In recent years, there has been a steady decline in the number of students choosing to study languages at A-Level, from 25,338 in 2022 to 23,486 in 2023.

Fiona says that the education system perpetuates this decline. She said: “Some primary schools… give the odd word here and there… and then [students] go to secondary school and they’re given the option of not continuing with the language… Being given the option perpetuates that feeling that languages are difficult.”

Moreover, she remarks on the significant meritocratic pressure for “many teachers and schools [who] are under pressure to get good grades”.

This influences students’ mindsets, she says. 

“Very often they will say to us it’s because I can more easily get an A* or A in another subject," she said.

Fiona agrees that the current syllabus is too content-heavy, focusing more on academia than “language skills applicable in the real world”.

Despite this, language skills remain hugely relevant in modern-day society. Despite the increasing use of artificial intelligence for translation, native English speakers with fluency in another language remain hugely necessary.

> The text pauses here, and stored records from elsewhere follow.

Estimates, from a fitted model

ML-estimated highest optical mode frequency [cm⁻¹]:
ordered BaMg₂As₀.₅P₁.₅ | 314
BaH₂S₂ | 2696
Er0.75Tb0.25Ga [Cmcm] | 208
CuN₄K₁₀ | 494
Si₃O₄ | 1047
Ca₂AgHN₃ | 2145
potassium rubidium silicide (K₂RbSi₁₇) [Fd3̄m, cubic] | 512
Bi₀.₉₅Sb₁.₀₅Te₃ | 153
MgScO(BiO₃) | 717
Sc₂Ge₂ZnS₄Se₂ | 363
niobium germanide (NbGe₃) | 265
hafnium calcium nitride (Hf₃CaN) | 467
KFeH2SeO5 | 1782
SrNi2 | 234
Fe₂O₇Os₂ [Imma, orthorhombic] | 728
Rb₃Nd₃YP₃O₁₅ | 1043
AgSb(PSe₃)₂ | 452
TaPO₄ | 1154
calcium scandium fluoride (CaSc₂F₈) | 551
EuMn₂S₂O₈ | 1064
Cs2CuCoF7 | 571
KSb₃H₂O₉ | 1754
strontium cobalt oxide (SrCoO₂) | 619
Tb₃ZnIn₉Ga₂S₂₂ | 381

Fiona said: “If we are going to build a good future for our nation, both politically, [and] economically, then we need to have the language skills. We don’t want to be the only nation that can’t converse with the European Union, [or other] international organisations."

She also observes the increase in English-speaking viewers consuming foreign language media on Netflix and other streaming channels.

She said: “I’m quite hopeful… to see people have seen French series like ‘Lupin’ with French subtitles, [making French] culture more accessible.”

Although she believes being immersed in a country is the best way to pick up a language. 

Schools are the most accessible and effective way to formally learn a language, even teaching children who grew up in bilingual households the grammatical and written rules that they had not learnt otherwise.

Aside from strictly French lessons, there are schools where the history and geography lessons would be in French. However, many schools lack the resources and teachers themselves with sufficient language skills.  

The Department for Education wants to improve the number of Year 10 pupils choosing to study a language as a core subject, as part of the EBacc, from 39 per cent in 2022, to 90 per cent of pupils by 2025. 

Fiona agrees with this approach of placing languages as a core subject but maintains that the government is still not doing enough to combat the decline, having been to the House of Lords just after the most recent A-Level was proposed in 2015.

She said: “We need to point out that our young people are competing with Europeans who tend to have very good language skills.” 

Despite this, Fiona emphasises the importance of learning a language and encourages anyone who wants to. 

She said: “It is such a mind-broadening thing. I think it’s really important … not only does it improve communication skills, but it makes us more open-minded to the rest of the world.”